Many betas go on to become MGTOWs (Men Going Their Own Way i.e. cutting females out of their lives completely) after being divorced and brutally crushed by the woman of their dreams.

Men who are waking up to these facts are generally called “red pill” – the red pill of truth being that the provider frame, much as it is still championed by mainstream society as the model of excellence, no longer works as a dating strategy. It may have done so prior to the sexual revolution but those days are gone and being the provider now leads men down a path of misery, rejection and sexual despair. So there is a cognitive dissonance; with men still doing everything they were told they ought to do by their families in order to be good men, and devoting their entire lives to this… and being giving, kind, courteous, charming, loving, caring, generous… and getting absolutely shat on, even despised, by the women whose femininity was not aroused by them. These kinds of breakup can cause them a huge emotional crash, even push them to being suicidal – with the provider feeling that he has been exploited and used, perhaps for decades.

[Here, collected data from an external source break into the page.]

Surrogate-model predictions for materials that may not exist

formula & symmetry & system & functional & result \\
\hline
(110)-oriented La$_{6}$ScAg$_{5}$ surface & Cmmm & - & ML-r2SCAN meta-GGA & surface energy 0.88 J/m2 \\
strontium zinc oxide & P3$_{1}$21 & zinc diffusion via vacancies, ion charge: 2, path: the easiest & ML-r2SCAN on a learned potential's paths & migration barrier 1.78 eV \\
AgBiVO5 & Pmm2 & - & ML-r2SCAN meta-GGA & predicted band gap 0.12 eV \\
Fe & Fm-3m & dilute Zn solute & ML-r2SCAN meta-GGA & heat of solution from its element 0.24 eV \\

Surrogate-model predictions for known or invented materials (not calculations).

Compound  Space group  System  Method  Remark  Result
WPd2Mg  Fm-3m  -  ML-DFT-r2SCAN  -  estimated band gap 0.00 eV
KSnPb3Se6  Fmmm  -  ML-DFT-r2SCAN  -  shear modulus 16.2 GPa
monolayer HfS2 on Al(111)  -  -  ML-r²SCAN+rVV10 with HSE06 band edges  this method failed a lab check  electron barrier 0.28 eV
junction between GaAsP (25% P) and InAsP (68.75% P), pseudomorphic on GaAs(001)  -  -  ML-HSE06 + SOC  this method failed a lab check  hole barrier from the first layer into the second -0.02 eV
Ca2Nb2O7  #33  -  ML-DFT-r2SCAN  -  estimated band gap 3.45 eV
a-TaSiScOx (Ta:Si:Sc = 52:43:5)  -  -  ML-DFT-r2SCAN  a learned potential made the glass  formation energy -2.97 eV/atom
Ir(001)/SrHfO3(001)  -  -  ML-r²SCAN+rVV10 with HSE06 band edges  -  electron barrier 2.54 eV
monoclinic As2Te3(001) on top of monoclinic Y2SiO5(20-1)  -  -  ML-r²SCAN+rVV10 with HSE06 band edges  -  valence offset (film less substrate) 3.05 eV
CaLa2ThN4  #139  (101) facet  ML-DFT-r2SCAN  -  ionization energy 2.71 eV
crystalline RuTi deposited on amorphous ZrO2  -  -  ML-DFT-r2SCAN  a learned potential made the glass; this method failed a lab check  effective work function 3.83 eV
amorphous B51Cu49 oxide  -  -  ML-r²SCAN with HSE06's shift  a learned potential made the glass; this method failed a lab check  estimated Tauc gap 4.14 eV
BaCoTe2O8  #12  -  ML-r²SCAN+U+rVV10 and HSE06  -  static dielectric constant 9.4
YFe2Al2B  #123  (101) facet  ML-DFT-r2SCAN  -  surface energy 1.89 J/m2
ZnRhON  Pmc21  (010) surface  ML-r²SCAN+rVV10  -  ionization energy 5.04 eV
Co5Sn7IrRh5  #35  (021) facet  ML-DFT-r2SCAN  -  surface energy 1.32 J/m2
Mg3Ga2Al2  #71  -  ML-DFT-r2SCAN  -  plasma frequency 7.21 eV
RaGdAl4Zn4CuS13  #2  (02-1) facet  ML-DFT-r2SCAN  -  surface energy 0.54 J/m2
Hf2Pd on AlN(000-1)  -  -  ML-DFT-r2SCAN  -  interface energy 1.73 J/m²
Be2V  #227  -  ML-DFT-r2SCAN  -  bulk modulus 147 GPa
Pd2B  #62  (001) facet  ML-DFT-r2SCAN  -  adsorption energy of CH3 by r2SCAN 0.30 eV
ordered ZnSiSb0.5P1.5  #5  N(P)  ML-r²SCAN with HSE06 band edges  further charges may be stable  transition level above valence band (0/-1) 1.45 eV
Zn12LaZrTi4O7P11  #7  -  ML-DFT-HSE06  -  formation energy -1.28 eV/atom
Zr5IrAu4  #123  -  ML-DFT-r2SCAN  -  estimated band gap 0.00 eV
W2ReC3  #194  (20-23) facet  ML-DFT-r2SCAN  -  surface energy 3.75 J/m2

compound; symmetry; functional; result
La₅SbS₆; P1̄; ML-r2SCAN; elastic shear modulus 29 GPa
Ca3PdAg3; C2/m; ML-r2SCAN, quasi-harmonic to first order; direction-averaged linear expansion coefficient αL(300 K) computed with the r2SCAN functional 18 ×10⁻⁶ K⁻¹
RuSn₉Ni₂Cr₂Mn₄ (010) surface; Cmmm; ML-RPBE; ΔE_H (RPBE) -0.4 eV
W₃Ti₁₂Hf₅Y₆Ca; P4mm; ML-r2SCAN; plasma frequency 2.1 eV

OK so Mo0.7W0.3N0.98 has an ML-estimated elastic constant C11 of 670 gigapascals.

The beta/provider’s “big mistake” is in making her the focus of his life and seeing her as his “ultimate achievement” – thus not prioritizing his needs, especially his sexual needs, as equal to those of his woman – and not maintaining clear, strong boundaries. There is often an element of sexual shame which prevents him from being a self assured, powerfully masculine lover. It also prevents him from accepting, embracing and celebrating her true nature as a sexual creature. Slut-shaming is a hallmark beta trait reeking of bitterness and the Alpha never does it. Also – the Alpha will go get it somewhere else if she does not give it to him, because he has no shame about his sexual needs – and thus never allows himself to fall into a fruitless chase.

The beta foolishly thinks that if he meets her other needs, she will reciprocate with meeting his “big need”, the big thing missing from his life… sex. This is what is known in psychology as a secret contract and comes across as manipulative; despite the fact that to the beta’s “man logic” it seems very fair to him. Sex should not be a “deal”. It should be done out of desire. “Transactional sex” is a massive turn-off to women.

You are only treated as badly as you allow yourself to be treated. If you do not have strong boundaries, it is completely on you.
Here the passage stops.